Police and the American culture of violence
Guest Commentary:
Cops without guns? Snort. Impossible. Who is going to stop the next mass shooting slaughter?
Well, not so fast. There are a few folks who remain quite cross about police who kill unarmed people. Those unarmed people tend to fall into two categories—people of color or people suffering a mental health crisis.
Here in my town, Portland, Ore., police have killed several unarmed people in the past decade or so, including young mother of two who weighed about 98 pounds. The young African American mother, Kendra James, was not only unarmed and shot by a cop, she was then yanked out of the car she was in and left to bleed out on the pavement before the cops bothered to call for an ambulance—so she could be pronounced dead. Another unarmed fellow was both African American and suffering an emotional crisis, as his brother had just died. And another was a Mexican migrant worker who hurt no one, was unarmed, and spoke very little English, shot dead in a lockdown mental health unit where he was mistakenly placed because he suffered from epilepsy.
The crisis in our country of police killing unarmed people, coupled with the crisis of a hyperarmed civil society engaging in approximately one mass shooting per day, is absolutely begging and crying and screaming for a new direction, a cultural sea change toward nonviolence, toward a massive educational and training not just of police, but of all schoolchildren, parents, and teachers.
The NRA and gun lovers are trying to convince us to arm up so we have a sense of agency in all this. That is precisely the wrong advice. We do have agency, but if we learn the theory and practice of unarmed security, de-escalation, and face-to-face negotiation and mediation we will draw down the damage and begin to turn this giant problem-set around. There are resources. Check out the nonviolence training hub and other resources located in various towns in the US, for what might be happening near you, or what you can help bring to your community.
This will not work by waiting for a government mandate; it can only succeed by a bottom-up generalized acceptance of responsibility to put our shoulders to the wheel of culture and society where we live, where our children go to school, and where our police patrol. The harder we work on developing nonviolence as a skill set the closer we grow to each other, the healthier our communities become, and the more we trust and care for and understand each other. Isn’t it time?

What to work on:
[1] In one to three sentences, explain why the Mexican migrant worker described in the commentary was in a lockdown mental health unit.
[2] Answer the following from the commentary.
(a) Into which two categories do the unarmed people killed by police tend to fall?
(b) Approximately how often do mass shootings take place?
(c) What kind of acceptance of responsibility is needed for the effort to succeed?

Data for review:

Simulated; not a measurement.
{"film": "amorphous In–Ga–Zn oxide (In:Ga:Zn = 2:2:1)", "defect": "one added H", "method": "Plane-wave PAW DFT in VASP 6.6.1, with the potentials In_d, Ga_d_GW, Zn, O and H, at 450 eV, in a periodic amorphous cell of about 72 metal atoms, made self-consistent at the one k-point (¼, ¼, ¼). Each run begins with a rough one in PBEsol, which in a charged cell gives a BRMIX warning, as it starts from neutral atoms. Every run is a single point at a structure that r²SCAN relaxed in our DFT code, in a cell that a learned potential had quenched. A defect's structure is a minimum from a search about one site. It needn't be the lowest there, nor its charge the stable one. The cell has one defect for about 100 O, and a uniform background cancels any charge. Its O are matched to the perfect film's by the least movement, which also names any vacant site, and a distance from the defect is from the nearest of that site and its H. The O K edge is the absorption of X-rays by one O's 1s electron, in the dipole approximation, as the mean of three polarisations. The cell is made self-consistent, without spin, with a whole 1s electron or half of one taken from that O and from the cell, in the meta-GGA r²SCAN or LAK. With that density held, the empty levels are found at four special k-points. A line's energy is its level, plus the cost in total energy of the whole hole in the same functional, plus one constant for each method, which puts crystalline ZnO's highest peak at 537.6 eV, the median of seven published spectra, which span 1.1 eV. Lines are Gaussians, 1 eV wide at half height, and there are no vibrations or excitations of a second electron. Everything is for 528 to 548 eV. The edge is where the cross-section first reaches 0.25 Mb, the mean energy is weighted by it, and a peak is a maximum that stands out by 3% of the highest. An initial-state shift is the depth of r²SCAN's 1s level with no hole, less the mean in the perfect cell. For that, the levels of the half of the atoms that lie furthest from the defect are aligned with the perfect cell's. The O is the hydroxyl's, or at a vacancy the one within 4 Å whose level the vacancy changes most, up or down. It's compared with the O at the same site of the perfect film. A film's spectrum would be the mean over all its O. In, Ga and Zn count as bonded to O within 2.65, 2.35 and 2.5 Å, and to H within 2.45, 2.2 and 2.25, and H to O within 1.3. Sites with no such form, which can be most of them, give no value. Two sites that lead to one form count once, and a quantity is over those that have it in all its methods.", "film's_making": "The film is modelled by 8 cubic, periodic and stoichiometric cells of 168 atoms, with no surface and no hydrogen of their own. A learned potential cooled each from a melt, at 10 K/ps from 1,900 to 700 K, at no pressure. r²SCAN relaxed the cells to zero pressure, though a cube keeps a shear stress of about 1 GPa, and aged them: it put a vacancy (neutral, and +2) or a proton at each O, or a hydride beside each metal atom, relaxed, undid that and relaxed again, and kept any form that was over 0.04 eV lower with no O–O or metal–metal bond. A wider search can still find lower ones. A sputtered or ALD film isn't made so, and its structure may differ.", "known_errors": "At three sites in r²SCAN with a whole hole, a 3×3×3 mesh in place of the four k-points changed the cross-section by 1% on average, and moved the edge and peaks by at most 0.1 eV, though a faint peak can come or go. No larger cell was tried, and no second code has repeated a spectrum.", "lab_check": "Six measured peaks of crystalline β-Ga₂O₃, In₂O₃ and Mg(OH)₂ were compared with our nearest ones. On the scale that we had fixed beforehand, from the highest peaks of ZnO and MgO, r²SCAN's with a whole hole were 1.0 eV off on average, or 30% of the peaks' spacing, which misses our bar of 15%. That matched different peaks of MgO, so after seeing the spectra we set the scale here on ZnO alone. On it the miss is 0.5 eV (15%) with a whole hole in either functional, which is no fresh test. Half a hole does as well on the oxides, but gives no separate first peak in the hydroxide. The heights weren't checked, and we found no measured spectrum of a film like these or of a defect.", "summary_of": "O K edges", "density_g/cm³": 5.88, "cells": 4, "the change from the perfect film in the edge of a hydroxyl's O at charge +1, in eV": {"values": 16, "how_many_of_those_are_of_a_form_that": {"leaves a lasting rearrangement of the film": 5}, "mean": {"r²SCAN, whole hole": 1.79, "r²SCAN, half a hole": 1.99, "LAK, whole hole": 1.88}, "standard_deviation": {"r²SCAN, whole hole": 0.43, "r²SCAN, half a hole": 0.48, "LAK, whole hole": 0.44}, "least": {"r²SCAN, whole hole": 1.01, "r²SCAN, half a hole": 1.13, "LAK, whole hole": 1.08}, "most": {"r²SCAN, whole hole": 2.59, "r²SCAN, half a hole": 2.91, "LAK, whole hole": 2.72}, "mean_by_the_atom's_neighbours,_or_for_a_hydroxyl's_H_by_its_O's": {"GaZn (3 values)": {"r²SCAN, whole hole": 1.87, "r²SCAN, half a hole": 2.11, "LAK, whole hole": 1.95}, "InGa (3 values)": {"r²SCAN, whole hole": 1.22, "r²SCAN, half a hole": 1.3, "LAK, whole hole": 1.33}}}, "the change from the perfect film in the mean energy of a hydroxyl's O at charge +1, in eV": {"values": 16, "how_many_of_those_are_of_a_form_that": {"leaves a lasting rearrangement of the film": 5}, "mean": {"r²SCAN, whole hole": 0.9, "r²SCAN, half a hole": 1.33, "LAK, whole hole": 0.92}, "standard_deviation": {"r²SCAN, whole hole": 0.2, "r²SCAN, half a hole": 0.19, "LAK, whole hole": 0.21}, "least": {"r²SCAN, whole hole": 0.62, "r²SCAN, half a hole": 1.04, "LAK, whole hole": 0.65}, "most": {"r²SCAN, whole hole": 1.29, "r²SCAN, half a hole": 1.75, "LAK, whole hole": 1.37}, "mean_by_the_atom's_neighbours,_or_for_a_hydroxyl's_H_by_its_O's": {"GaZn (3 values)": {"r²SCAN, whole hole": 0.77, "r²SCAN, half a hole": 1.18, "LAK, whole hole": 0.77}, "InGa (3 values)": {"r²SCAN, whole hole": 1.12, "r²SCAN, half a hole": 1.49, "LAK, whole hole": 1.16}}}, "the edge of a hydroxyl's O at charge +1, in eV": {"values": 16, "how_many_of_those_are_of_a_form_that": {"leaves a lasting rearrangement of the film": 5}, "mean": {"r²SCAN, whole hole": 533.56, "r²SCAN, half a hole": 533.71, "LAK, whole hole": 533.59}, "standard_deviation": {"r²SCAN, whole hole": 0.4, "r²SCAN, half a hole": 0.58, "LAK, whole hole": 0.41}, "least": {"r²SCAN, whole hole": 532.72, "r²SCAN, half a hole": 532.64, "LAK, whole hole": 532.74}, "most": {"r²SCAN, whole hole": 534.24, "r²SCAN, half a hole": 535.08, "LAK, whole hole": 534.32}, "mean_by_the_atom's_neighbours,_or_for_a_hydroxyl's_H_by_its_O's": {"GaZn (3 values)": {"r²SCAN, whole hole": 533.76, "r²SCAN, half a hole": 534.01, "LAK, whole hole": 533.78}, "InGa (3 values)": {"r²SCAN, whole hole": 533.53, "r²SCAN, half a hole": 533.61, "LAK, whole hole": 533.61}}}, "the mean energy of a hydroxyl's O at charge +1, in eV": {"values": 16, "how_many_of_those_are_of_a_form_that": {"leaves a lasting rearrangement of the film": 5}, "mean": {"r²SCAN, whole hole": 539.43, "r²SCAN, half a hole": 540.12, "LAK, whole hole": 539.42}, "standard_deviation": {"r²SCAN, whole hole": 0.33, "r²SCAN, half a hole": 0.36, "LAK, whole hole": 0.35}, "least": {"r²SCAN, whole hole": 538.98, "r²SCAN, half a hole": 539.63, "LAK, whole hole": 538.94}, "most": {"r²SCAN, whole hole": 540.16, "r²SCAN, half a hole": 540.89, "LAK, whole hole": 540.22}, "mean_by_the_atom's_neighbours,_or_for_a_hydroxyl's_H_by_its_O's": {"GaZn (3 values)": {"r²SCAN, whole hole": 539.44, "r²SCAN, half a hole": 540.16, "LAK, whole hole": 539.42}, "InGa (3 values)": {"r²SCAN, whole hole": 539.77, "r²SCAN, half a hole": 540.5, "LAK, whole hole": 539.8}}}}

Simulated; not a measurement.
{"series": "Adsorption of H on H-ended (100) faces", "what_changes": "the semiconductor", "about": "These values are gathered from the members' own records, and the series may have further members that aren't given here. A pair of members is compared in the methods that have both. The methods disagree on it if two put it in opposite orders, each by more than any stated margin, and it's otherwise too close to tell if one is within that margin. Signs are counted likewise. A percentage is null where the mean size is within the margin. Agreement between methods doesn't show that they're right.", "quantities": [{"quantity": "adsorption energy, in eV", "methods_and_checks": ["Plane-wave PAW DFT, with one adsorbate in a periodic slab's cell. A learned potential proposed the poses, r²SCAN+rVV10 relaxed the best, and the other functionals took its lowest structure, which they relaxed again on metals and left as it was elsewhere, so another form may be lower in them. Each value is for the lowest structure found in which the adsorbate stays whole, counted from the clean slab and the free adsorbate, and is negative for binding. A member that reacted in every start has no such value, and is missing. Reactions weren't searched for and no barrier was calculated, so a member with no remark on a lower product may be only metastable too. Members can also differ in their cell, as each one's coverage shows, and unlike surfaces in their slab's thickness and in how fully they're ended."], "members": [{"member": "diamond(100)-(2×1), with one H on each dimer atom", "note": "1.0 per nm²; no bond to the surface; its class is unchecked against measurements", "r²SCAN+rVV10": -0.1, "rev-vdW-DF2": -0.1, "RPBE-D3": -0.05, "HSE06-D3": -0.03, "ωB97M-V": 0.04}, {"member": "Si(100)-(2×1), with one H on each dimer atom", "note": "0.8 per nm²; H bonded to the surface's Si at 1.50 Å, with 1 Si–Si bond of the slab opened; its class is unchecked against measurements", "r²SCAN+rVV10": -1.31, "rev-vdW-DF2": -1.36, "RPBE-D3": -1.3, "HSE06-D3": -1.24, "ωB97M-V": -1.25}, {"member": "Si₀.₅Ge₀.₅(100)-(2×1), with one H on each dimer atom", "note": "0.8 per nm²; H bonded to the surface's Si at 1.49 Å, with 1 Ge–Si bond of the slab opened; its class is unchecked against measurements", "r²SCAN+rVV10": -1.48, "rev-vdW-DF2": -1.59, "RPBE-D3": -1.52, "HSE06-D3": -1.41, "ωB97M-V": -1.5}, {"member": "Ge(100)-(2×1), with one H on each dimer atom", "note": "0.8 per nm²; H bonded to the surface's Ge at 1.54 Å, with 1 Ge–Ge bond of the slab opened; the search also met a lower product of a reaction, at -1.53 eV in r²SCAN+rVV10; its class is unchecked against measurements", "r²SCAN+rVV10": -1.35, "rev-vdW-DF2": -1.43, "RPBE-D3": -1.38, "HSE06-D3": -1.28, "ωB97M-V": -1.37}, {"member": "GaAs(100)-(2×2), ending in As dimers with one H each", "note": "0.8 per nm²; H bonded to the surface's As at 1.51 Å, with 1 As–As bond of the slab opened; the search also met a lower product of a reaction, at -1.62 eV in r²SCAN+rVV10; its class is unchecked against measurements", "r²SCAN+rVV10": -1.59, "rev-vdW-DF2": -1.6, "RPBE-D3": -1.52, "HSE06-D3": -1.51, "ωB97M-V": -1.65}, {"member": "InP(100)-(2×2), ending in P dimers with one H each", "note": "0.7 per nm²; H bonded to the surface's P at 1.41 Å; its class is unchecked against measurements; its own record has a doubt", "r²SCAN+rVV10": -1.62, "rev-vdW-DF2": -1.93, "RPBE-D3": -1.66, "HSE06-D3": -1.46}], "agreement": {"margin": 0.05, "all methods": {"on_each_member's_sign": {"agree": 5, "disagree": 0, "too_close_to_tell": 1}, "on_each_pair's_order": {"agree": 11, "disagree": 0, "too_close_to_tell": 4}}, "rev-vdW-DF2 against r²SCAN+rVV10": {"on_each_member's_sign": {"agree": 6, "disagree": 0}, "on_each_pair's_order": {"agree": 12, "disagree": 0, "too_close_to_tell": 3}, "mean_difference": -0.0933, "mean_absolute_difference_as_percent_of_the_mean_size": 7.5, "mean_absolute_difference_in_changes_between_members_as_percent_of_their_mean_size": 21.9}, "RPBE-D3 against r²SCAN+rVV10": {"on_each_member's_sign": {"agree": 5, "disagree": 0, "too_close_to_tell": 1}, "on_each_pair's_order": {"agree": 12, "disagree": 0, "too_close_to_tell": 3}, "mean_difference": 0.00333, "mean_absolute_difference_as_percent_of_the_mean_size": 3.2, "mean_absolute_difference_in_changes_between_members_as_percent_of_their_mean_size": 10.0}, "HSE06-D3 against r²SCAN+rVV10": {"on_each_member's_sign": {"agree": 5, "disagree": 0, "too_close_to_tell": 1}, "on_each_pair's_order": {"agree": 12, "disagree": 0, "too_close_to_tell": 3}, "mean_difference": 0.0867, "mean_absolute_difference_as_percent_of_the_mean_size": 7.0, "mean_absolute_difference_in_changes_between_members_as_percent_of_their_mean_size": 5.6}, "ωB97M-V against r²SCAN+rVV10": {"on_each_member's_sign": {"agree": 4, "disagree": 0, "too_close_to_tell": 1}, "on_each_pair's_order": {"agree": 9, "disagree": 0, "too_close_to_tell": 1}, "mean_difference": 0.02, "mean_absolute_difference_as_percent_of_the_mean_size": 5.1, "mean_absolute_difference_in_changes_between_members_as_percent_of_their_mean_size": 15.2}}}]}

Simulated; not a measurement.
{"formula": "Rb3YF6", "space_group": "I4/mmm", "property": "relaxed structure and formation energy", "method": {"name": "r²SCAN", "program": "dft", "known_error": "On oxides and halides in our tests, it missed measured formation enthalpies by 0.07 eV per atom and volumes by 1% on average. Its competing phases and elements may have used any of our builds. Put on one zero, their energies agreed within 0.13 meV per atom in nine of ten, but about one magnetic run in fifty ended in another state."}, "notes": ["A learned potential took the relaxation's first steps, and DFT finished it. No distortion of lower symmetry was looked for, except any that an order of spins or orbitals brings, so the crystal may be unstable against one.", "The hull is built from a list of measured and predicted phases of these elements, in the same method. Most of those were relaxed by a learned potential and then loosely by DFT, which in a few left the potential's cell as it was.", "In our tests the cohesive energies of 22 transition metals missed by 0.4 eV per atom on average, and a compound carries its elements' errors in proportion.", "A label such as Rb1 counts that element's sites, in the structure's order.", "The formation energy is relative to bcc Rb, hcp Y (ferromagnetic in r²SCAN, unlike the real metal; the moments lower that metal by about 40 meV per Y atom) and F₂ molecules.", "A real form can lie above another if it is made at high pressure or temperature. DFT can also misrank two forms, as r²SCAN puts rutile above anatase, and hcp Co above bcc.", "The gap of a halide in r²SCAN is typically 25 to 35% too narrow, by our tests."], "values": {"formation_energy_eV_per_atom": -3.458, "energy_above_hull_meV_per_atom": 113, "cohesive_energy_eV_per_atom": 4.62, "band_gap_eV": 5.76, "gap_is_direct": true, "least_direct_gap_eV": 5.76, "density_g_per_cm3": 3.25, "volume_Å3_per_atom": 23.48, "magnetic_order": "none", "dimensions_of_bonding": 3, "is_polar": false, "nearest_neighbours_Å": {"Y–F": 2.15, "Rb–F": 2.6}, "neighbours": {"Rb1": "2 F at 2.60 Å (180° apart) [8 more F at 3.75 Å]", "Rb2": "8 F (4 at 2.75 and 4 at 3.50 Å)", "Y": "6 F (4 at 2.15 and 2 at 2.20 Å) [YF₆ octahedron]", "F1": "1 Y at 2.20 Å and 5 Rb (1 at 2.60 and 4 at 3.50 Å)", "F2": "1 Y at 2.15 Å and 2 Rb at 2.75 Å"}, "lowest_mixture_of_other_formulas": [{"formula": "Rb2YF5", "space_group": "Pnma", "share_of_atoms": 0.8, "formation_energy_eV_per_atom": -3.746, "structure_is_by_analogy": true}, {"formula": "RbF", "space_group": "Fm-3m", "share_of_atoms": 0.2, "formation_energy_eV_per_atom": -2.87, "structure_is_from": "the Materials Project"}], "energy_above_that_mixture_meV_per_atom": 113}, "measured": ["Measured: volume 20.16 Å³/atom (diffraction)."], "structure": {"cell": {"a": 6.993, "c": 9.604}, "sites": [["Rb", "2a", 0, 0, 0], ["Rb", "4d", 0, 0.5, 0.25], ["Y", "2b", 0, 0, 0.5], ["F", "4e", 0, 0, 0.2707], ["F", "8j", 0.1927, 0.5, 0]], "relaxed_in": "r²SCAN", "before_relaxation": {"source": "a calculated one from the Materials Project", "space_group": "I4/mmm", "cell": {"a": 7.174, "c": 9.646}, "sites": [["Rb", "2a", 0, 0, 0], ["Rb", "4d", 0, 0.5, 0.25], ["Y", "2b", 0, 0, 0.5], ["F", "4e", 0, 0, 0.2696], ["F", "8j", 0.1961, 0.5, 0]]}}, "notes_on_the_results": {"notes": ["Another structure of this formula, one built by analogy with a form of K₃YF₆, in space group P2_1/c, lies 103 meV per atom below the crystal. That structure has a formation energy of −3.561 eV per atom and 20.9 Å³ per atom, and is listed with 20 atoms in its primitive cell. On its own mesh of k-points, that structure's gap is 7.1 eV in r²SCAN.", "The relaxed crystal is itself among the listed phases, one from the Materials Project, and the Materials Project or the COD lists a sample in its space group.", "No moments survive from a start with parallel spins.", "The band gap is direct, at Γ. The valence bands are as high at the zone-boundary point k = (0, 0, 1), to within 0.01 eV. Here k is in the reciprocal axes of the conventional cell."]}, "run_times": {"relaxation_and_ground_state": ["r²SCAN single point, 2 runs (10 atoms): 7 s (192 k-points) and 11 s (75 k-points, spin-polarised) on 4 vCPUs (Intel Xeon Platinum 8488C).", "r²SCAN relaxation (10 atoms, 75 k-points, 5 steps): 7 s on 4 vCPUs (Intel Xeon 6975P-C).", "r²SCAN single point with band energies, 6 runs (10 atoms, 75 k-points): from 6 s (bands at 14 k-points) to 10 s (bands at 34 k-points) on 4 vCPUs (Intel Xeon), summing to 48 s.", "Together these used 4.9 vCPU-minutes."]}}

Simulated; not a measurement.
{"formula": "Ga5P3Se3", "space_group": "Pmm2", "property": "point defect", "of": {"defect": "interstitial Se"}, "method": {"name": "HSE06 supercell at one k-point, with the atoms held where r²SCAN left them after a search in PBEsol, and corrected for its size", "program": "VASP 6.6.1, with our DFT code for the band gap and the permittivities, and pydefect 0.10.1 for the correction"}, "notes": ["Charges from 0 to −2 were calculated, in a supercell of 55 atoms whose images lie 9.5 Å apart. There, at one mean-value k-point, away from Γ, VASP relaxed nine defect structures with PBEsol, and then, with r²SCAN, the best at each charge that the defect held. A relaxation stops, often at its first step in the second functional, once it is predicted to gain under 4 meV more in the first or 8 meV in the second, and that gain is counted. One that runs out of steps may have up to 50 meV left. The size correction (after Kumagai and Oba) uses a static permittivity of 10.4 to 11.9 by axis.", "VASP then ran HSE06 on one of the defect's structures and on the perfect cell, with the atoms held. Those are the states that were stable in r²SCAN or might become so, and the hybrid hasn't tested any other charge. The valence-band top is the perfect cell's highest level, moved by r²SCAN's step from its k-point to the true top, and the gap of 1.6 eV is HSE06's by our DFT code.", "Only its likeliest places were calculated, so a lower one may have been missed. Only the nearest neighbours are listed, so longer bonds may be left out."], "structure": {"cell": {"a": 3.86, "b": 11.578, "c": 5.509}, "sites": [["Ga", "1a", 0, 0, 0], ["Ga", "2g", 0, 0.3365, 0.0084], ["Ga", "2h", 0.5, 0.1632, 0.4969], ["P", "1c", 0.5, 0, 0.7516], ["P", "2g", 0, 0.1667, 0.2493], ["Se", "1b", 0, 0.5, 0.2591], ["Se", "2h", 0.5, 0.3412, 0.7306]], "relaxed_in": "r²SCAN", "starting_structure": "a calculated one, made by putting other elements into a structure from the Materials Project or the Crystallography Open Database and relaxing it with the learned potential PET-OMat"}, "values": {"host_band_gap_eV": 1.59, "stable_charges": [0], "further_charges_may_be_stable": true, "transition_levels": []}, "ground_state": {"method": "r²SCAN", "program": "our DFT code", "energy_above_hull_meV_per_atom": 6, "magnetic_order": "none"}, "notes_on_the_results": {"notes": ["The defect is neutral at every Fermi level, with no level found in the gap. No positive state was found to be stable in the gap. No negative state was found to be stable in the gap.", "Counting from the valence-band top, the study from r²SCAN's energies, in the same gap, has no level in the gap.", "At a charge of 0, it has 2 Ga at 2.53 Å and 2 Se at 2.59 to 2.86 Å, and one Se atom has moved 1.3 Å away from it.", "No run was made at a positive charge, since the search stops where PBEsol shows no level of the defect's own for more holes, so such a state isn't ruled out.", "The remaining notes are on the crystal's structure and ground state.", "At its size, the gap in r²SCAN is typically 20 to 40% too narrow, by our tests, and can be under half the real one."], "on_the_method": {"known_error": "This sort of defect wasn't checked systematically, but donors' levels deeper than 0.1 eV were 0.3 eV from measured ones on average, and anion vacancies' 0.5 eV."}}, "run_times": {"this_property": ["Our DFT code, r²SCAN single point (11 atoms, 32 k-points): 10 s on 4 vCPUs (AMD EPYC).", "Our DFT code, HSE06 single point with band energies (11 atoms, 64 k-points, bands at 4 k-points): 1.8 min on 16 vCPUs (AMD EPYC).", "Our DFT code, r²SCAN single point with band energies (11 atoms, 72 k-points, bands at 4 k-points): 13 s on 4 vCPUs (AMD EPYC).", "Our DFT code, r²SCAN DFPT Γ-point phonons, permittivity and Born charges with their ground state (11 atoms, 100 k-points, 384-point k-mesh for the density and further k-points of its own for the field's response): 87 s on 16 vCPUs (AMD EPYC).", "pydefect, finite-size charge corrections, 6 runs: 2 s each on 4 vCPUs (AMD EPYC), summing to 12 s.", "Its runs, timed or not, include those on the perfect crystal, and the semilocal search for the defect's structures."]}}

Outputs in order:
[1] He was placed in the lockdown mental health unit by mistake, because he suffered from epilepsy.

[2]
(a) People of color or people suffering a mental health crisis.
(b) Approximately one per day.
(c) A bottom-up, generalized acceptance of responsibility.